Never leak implementation details in error messages. Do not expose stack traces, database column names, or internal service names in production. These are security risks. Log detailed error information server-side with the request_id as the correlation key.

For rate limiting (429), include Retry-After header telling the client when to retry. Include rate limit headers on all responses: X-RateLimit-Limit, X-RateLimit-Remaining, X-RateLimit-Reset. This lets clients self-throttle before hitting the limit.

Design error codes to be actionable. PAYMENT_METHOD_EXPIRED tells the consumer exactly what to fix. INTERNAL_ERROR tells them nothing. Invest in specific, actionable error codes for common failure modes.

Follow-up questions:

How do you handle errors in batch/bulk operations where some items succeed and some fail?
How do you version error response formats without breaking error-handling code in consumers?
How do you handle errors that originate in downstream services?

7. How do you secure a REST API?

What the interviewer is really asking: Do you understand authentication, authorization, rate limiting, input validation, and the full spectrum of API security concerns at a senior level?

Answer framework:

API security is defense in depth with multiple layers.

Authentication: verify who is making the request.
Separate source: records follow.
First-principles data

Pd8Zn3 (space group C2/m) | PET-OMAD-S (machine-learned potential) | mean atomic volume 14 Å³ per atom
In2CAt2 (space group P-3m1) | rev-vdW-DF2 | mean atomic volume 27 Å³ per atom
CoNiB2 (space group C2/m) | SG4 | mean atomic volume 8 Å³ per atom
AuSb2F12 (space group P-1) | rev-vdW-DF2 | mean atomic volume 15 Å³ per atom
MnFe5Ni4 (space group P4mm) | GGA-PBEsol | mean atomic volume 11 Å³ per atom
BaInSnH (space group P3m1) | HSE | mean atomic volume 27 Å³ per atom
BaSrO2 (space group P-6m2) | r²SCAN | mean atomic volume 19 Å³ per atom
ordered Cs0.5Rb0.5AuO (space group Immm) | HSE | mean atomic volume 26 Å³ per atom
Ba2CaAg2S4 (space group C2/m) | GGA-PBEsol | mean atomic volume 24 Å³ per atom
Sr2ZnSb2 (space group Ibam) | HSE | mean atomic volume 32 Å³ per atom
TiTa2W8 (space group C2/m) | GGA-PBEsol | mean atomic volume 16 Å³ per atom
double perovskite Ca2FeOsO6 (space group P21/c) | GGA-PBEsol (remark: doubtful) | mean atomic volume 11 Å³ per atom
Ti2HfIr2CoAlGa (space group I212121) | r²SCAN | mean atomic volume 15 Å³ per atom
SrPtTeO6 (space group P312) | r²SCAN | mean atomic volume 14 Å³ per atom
SrO2 (strontium peroxide) (space group Cmcm) | r²SCAN | mean atomic volume 17 Å³ per atom [observed: SrO2 (I4/mmm): volume = 13.76 Å³/atom (diffraction)]
Si4C3Ge (space group Pmc21) | GGA-PBEsol | mean atomic volume 12 Å³ per atom
ordered Na0.75Li0.25RuO2 (space group C2/m) | r²SCAN | mean atomic volume 10 Å³ per atom
Ag2MnSnBr6 (space group R-3) | PET-OMat-S (machine-learned potential) | mean atomic volume 29 Å³ per atom
Sr3Au2Pb4 (space group C2/m) | HSE | mean atomic volume 31 Å³ per atom
RhSn2 (space group I4/mcm) | r²SCAN | mean atomic volume 20 Å³ per atom [observed: volume = 19.25 Å³/atom (diffraction)]
Ruddlesden–Popper Ba3Zr2O7 | GGA-PBEsol | mean atomic volume 16 Å³ per atom
CoAg2Al2 (space group R3m) | MACE-MPA-0 (machine-learned potential) | mean atomic volume 15 Å³ per atom
BaLaS2F (space group P4/nmm) | r²SCAN+SOC | mean atomic volume 26 Å³ per atom
Sc2Ga3AlN6 (space group Cmmm) | GGA-PBEsol | mean atomic volume 10 Å³ per atom
Zn3STe2 (space group Imm2) | GGA-PBEsol | mean atomic volume 25 Å³ per atom
Sr4MnRe3Si4 (space group I-42m) | N12 (remark: not the ground state) | mean atomic volume 23 Å³ per atom
TaWAu (space group P4/nmm) | r²SCAN+SOC | mean atomic volume 17 Å³ per atom
Sc2AlP3 (space group C222) | PET-OMAD-S (machine-learned potential) | mean atomic volume 24 Å³ per atom
ordered InP0.8Sb0.2 (space group Cm) | GGA-PBEsol | mean atomic volume 27 Å³ per atom
NiTaO4 (space group I41md) | HSE | mean atomic volume 11 Å³ per atom
AmOCl (americium oxychloride) (space group P4/nmm) | GGA-PBEsol | mean atomic volume 17 Å³ per atom [observed: volume = 18.08 Å³/atom (diffraction)]
Mg3AgCu2 (space group P4/mmm) | GGA-PBEsol | mean atomic volume 16 Å³ per atom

For machine-to-machine: API keys (simple but no built-in expiration, rotate regularly) or OAuth 2.0 client credentials flow (more complex but supports scoping and automatic expiration). For user-facing: OAuth 2.0 authorization code flow with PKCE for SPAs and mobile apps. Never accept plain passwords in API requests. Use short-lived access tokens (15-60 minutes) with refresh tokens for renewal.

JWT implementation details: include minimal claims (user ID, roles, expiration), sign with RS256 (asymmetric) for distributed systems so services can verify without the signing key, validate issuer/audience/expiration on every request, and handle token revocation through short expiry plus a revocation list for compromised tokens.

Authorization: verify what the authenticated entity is allowed to do. Implement at multiple levels: endpoint-level (can this role access this endpoint at all?), resource-level (can this user access this specific resource?), and field-level (can this user see salary fields?). Use RBAC (Role-Based Access Control) for coarse-grained permissions and ABAC (Attribute-Based Access Control) for fine-grained rules.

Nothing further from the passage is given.